Somehow we know that when the nine o'clock Tuesday morning train arrives, Sophie won't be on it. We are so sure of this, in fact, that we search for the same intuition in Catherine, who seems to know it as well, although she cannot quite fathom why. Since we are still in that tenebrous age before cell phones, our brooding employer takes out a cigarette and puffs away furiously – that is, until she espies Sophie on the other side of the platform. Sophie, who is wearing exactly what she wore to the bistro, has taken an earlier train with the explanation that she did not want to be late, which may ultimately rank as the most plausible of her countless lies in La Cérémonie. As the two approach Catherine's car, they are accosted by Jeanne looking for a ride to work, and we should say something about this Jeanne. In and around town Jeanne Marcal is known for four things: her gaudy, Pippi Longstocking-like wardrobe; her snooping (in her profession that means rendering unto mail recipients what Caesar's taster used to render unto Caesar); her volunteering for the Church, although she has no evident spirituality and simply desires to help the poor; and her past tragedy, as she once upon a time was acquitted for the negligent death of her small daughter. The description of this dreadful event that she confesses to Sophie omits so much detail as to make us wonder what, if anything, she ever says is true. Everything she utters, be it whimsical, cruel, or objectively intelligent, is punctuated by the same myopic smile. Yet somehow we believe, if for but a moment, that it was society not Jeanne who killed her daughter. Society who made her an outcast and a single mother; society who let her dwell in a tiny apartment with an exposed oven; society that rushed to damn her before she could even muster a defense. Thus ten minutes into our film, we have been sufficiently introduced to the three female leads, all seated in one car and revving off in the same and yet very different directions. When Jeanne smiles at Sophie with that myopic smile, the latter looks perplexed as to why anyone would smile at her. Later, towards the middle of the film, Sophie will finally return the smile and our story assumes a very different tenor.

There is a poorly-kept secret in La Cérémonie that outrattles the other, less consequential skeletons surfacing one after another like zombies. The scene in which the truth is 'revealed' (any half-awake viewer would have reached the same conclusion well before this point) seems overwrought and melodramatic, but the grief and anger that ooze out foretell the wickedness of the tale's end. In more than one scene we see despair, white-man-in-China despair, an abyss of hopelessness that gapes like a leviathan. The secret soon becomes the justification for all of Sophie's passive-aggressive charades, although it should be said that her personality is so damaged to begin with that no excuse will suffice.

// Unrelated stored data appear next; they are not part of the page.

## V3W (Cmcm)
r2SCAN+rVV10 results
D(E) averaged from about 0.2 eV below to about 0.2 eV above E_F: 1.256 states/eV per atom

## triclinic ordered InTe₀.₅S₂.₅ (P1)
PET-OMAD-S (machine-learned potential) results
E_f: -0.27 eV/atom

## tetragonal copper thallium gallium selenide Cu₂TlGaSe₄ (I4̄2m)
HSE06 results
remark: doubtful: the gap is so narrow that the bands may be inverted
electron effective mass m*: 0.04 m_0

## orthorhombic B2 N1 P1 (Pmn2₁), -1.5% uniaxial strain along [010]
r2SCAN results
E_strained − E_unstrained: 3.775 meV/atom
uniaxial stress σ (positive in tension): -9.108 GPa

## orthorhombic CaCuAg intermetallic (Imma)
r2SCAN+rVV10 results
V/N: 19.2 Å³/atom

## trigonal Ba1 Si1 Sn1 Sr1 Zn2 (P3m1)
PBEsol results
remark: without LO-TO splitting
highest phonon wavenumber at q = 0 (without LO–TO splitting): 244 cm⁻¹

## hexagonal vanadium silver copper carbide V₄AgCuC₂ (P6̄m2)
PBEsol results
bulk modulus: 183 GPa

## orthorhombic C1 La4 S2 (Cmmm)
PBEsol results
resistivity ρ at 300 K: 45.7 μΩ-cm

Formula; Theory; Result
Al Σ5(310) GB + Au + Y; DFT (PBE); "γGB -0.844 J/m2; work per unit area to separate the interface into two free surfaces 2.06 J/m2; grain-boundary segregation energy E_seg -1.05 eV per solute; segregation energy E_seg of the most weakly bound solute atom -0.689 eV"
Σ5(210) GB in Ta with two B solutes; DFT (PBE); "γGB -1.24 J/m2; Rice–Wang embrittling potency -1.09 eV per solute; segregation energy E_seg of the most weakly bound solute atom -1.61 eV; GB excess volume 0.592 Å"
Pd Σ11(113) GB with Y solute; our DFT code (PBE); "γGB 0.188 J/m2; grain-boundary segregation energy E_seg -0.285 eV per solute; segregation energy E_seg of the most weakly bound solute atom -0.285 eV; GB excess volume 0.730 Å"
Ti Σ7(21-30) GB + 2Re; our DFT code (PBE); "γGB -0.391 J/m2; work per unit area to separate the interface into two free surfaces 3.76 J/m2; grain-boundary segregation energy E_seg -1.15 eV per solute"
Al Σ5(210) GB + Mg + Ni; DFT (PBE); "γGB -0.042 J/m2; grain-boundary segregation energy E_seg -0.659 eV per solute; segregation energy E_seg of the most weakly bound solute atom -0.409 eV; GB excess volume 1.05 Å"
Au Σ11(113) with Ca; DFT (PBE); "γGB -0.008 J/m2; work per unit area to separate the interface into two free surfaces 1.59 J/m2; segregation energy E_seg of the most weakly bound solute atom -0.360 eV; GB excess volume 0.710 Å"
Pt Σ5(310) with Bi; DFT (PBE); "γGB -0.297 J/m2; grain-boundary segregation energy E_seg -1.86 eV per solute; segregation energy E_seg of the most weakly bound solute atom -1.86 eV"
Ag Σ5(310) GB + B + O; our DFT code (PBE); "γGB -1.82 J/m2; work per unit area to separate the interface into two free surfaces 0.695 J/m2; GB excess volume 1.17 Å"
Ge-decorated Σ7(21-30) boundary of Zr; DFT (PBE); "γGB 0.364 J/m2; grain-boundary segregation energy E_seg -0.564 eV per solute; segregation energy E_seg of the most weakly bound solute atom -0.564 eV; GB excess volume 0.412 Å"
Mo Σ5(210) with two B; VASP (PBEsol); "γGB -3.26 J/m2; Rice–Wang embrittling potency -0.809 eV per solute; GB excess volume 0.730 Å"
Al Σ5(310) GB + Co + Y; VASP (PBEsol); "γGB -0.726 J/m2; grain-boundary segregation energy E_seg -1.03 eV per solute; GB excess volume 1.34 Å"
Re (10-11) twin boundary co-doped with Ni and Si; DFT (PBE); "γGB -0.404 J/m2; work per unit area to separate the interface into two free surfaces 5.39 J/m2; Rice–Wang embrittling potency 0.878 eV per solute; segregation energy E_seg of the most weakly bound solute atom -0.609 eV"
Σ5(310) GB in Ni with two Cl solutes; our DFT code (PBE); "γGB -2.93 J/m2; grain-boundary segregation energy E_seg -2.57 eV per solute; Rice–Wang embrittling potency 2.16 eV per solute"
Ag Σ11(113) GB with Y solute; DFT (PBE); "γGB 0.096 J/m2; work per unit area to separate the interface into two free surfaces 1.63 J/m2; segregation energy E_seg of the most weakly bound solute atom -0.265 eV; GB excess volume 0.751 Å"
Rh Σ5(310) GB + B + Zr; VASP (PBEsol); "γGB -0.217 J/m2; work per unit area to separate the interface into two free surfaces 5.00 J/m2; GB excess volume 1.24 Å"
W Σ5(210) GB + B + N; DFT (PBE); "γGB -2.94 J/m2; work per unit area to separate the interface into two free surfaces 5.30 J/m2; segregation energy E_seg of the most weakly bound solute atom -3.37 eV; GB excess volume 0.656 Å"
ruthenium Σ7(21-30) grain boundary co-doped with boron and phosphorus; VASP (PBEsol); "γGB -0.595 J/m2; Rice–Wang embrittling potency 0.491 eV per solute; GB excess volume 0.734 Å"
Al Σ11(113) with Ni and Pt; our DFT code (PBE); "γGB 0.048 J/m2; work per unit area to separate the interface into two free surfaces 1.69 J/m2; GB excess volume 0.734 Å"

DFT results

compound & symmetry & functional & remark & total magnetic moment per atom [μB/atom] \\
\hline
magnesium diselenite & Pbcn & r²SCAN & - & 0.00 \\
GdScO3 & Pnma & r²SCAN & - & 0.00 \\
CaIn2As2 & P6_3/mmc & r2SCAN+rVV10 & - & 0.00 \\
LiLa4CuO8 & Cmmm & r²SCAN & - & 0.00 \\
ZrTa3C4 & R-3m & r²SCAN & - & 0.00 \\
Ca3Pd4P4 & Immm & r²SCAN & - & 0.00 \\
Zn3TeS2 & Cc & HSE06 & - & 0.00 \\
HfVGe & I4/mmm & PBEsol & - & 0.00 \\
O3-NaTiO2 & R-3m & r²SCAN & the magnetic order is undecided & 0.00 \\
calcite-type aluminium orthoborate & - & r²SCAN & - & 0.00 \\
YScO2(O2) & Cm & r²SCAN & - & 0.00 \\
dicesium trisulfide & Cmc2_1 & r²SCAN & - & 0.00 \\
Mg5O4(OH)2 & P-3m1 & r2SCAN+rVV10 & - & 0.00 \\
Ba2Ti3O8 & C2/m & r2SCAN+U & - & 0.00 \\
Cu2BeGeTe4 & I-4 & HSE06+D3 & - & 0.00 \\
rutile palladium(IV) oxide & - & r²SCAN & the magnetic order is undecided & 0.05 \\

Simulation summary

Cr2Fe4Ge (space group R-3m) / r²SCAN / volume 12 Å³ per atom
Pt2ZrAl (space group P63/mmc) / r²SCAN / bulk modulus 192 GPa / shear modulus 72 GPa / Young's modulus 191 GPa
tetragonal bilayer Ruddlesden–Popper Ni<sub>2</sub>La<sub>3</sub>O<sub>7</sub> / r²SCAN / density 7.19 g/cm³ / energy above competing phases 1 meV/atom / cohesive energy 6.18 eV/atom / states at Fermi level 0.14 per eV per atom
strontium europium tin oxide SrEuSn<sub>2</sub>O<sub>6</sub> (space group Cmmm) / r²SCAN / energy of formation -2.4 eV per atom
Mn<sub>2</sub>OSe (space group Pna2<sub>1</sub>) / r²SCAN / volume 18 Å³ per atom
CuCl2 (space group C2/c) / r²SCAN / calculated band gap 0.9 eV
BaVB<sub>2</sub>O<sub>6</sub> (space group R-3) / r²SCAN (remark: the magnetic order is undecided) / net moment 0.1 μB per atom
yttrium uranium sulfide YU<sub>2</sub>S<sub>2</sub> (space group P-3m1) / r²SCAN / energy of formation -1.4 eV per atom
intermetallic LuRh<sub>4</sub>Zn<sub>3</sub> (space group Im-3m) / r²SCAN / net moment 0.0 μB per atom
scandium nickel copper silicide Sc<sub>3</sub>NiCuSi (space group P2<sub>1</sub>/m) / r²SCAN / energy of formation -0.5 eV per atom
potassium sodium scandium bromide K<sub>2</sub>NaScBr<sub>6</sub> (space group Fm-3m) / HSE06 / calculated least direct gap 4.51 eV
Bi4Te3Se3 (space group R3m) / HSE06 / calculated band gap 0.6 eV
SnGe<sub>5</sub>Te<sub>3</sub> (space group P3m1) / r2SCAN+rVV10 / volume 25 Å³ per atom
La3BiFe4O12 (space group Pm) / r2SCAN+U / calculated band gap 2.7 eV
vanadium iodide VI<sub>2</sub> (space group Pnnm) / r2SCAN+U+rVV10 / energy of formation -0.7 eV per atom [lab value: VI2 (P-3m1): formation enthalpy = -262 kJ/mol (298 K)]
potassium titanium chloride KTiCl<sub>3</sub> (space group Pnma) / r²SCAN / density 2.49 g/cm³ / energy above competing phases -7 meV/atom / cohesive energy 3.88 eV/atom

Compound, Case, Functional, Remark, ΔE_mix vs. isostructural 2D InGaO₂ and 2D NaGaO₂ [meV/atom]
Na2InGa3O6, sheet, PW91, doubtful: it includes the strain energy of another functional's geometry, -101.3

I have said less about Jeanne, a creature from a very black lagoon, because what is said about her in the film is so clear yet so terrifying that we shudder to consider the fact that we probably all know people just like her. Cheeky, impish, prying, cheerfully mischievous in an effort to mask true malevolence, intelligent in that way unique to very smart people who have come to envy life and all its inhabitants, Jeanne skips around, gleefully pinching fruit from a vendor like some insolent street urchin. We find her so frightening precisely because she is mindfully incalculable. And what about Sophie? In one respect Sophie embodies the plight of the typical domestic servant, who may be likened in this instance to a piece of furniture: something you acquire, place in a comfortable spot, and only notice ever again when you start tripping over it. As for the darkness and the ceremony, well, we would probably be better off just going and helping the poor. Just like Jeanne.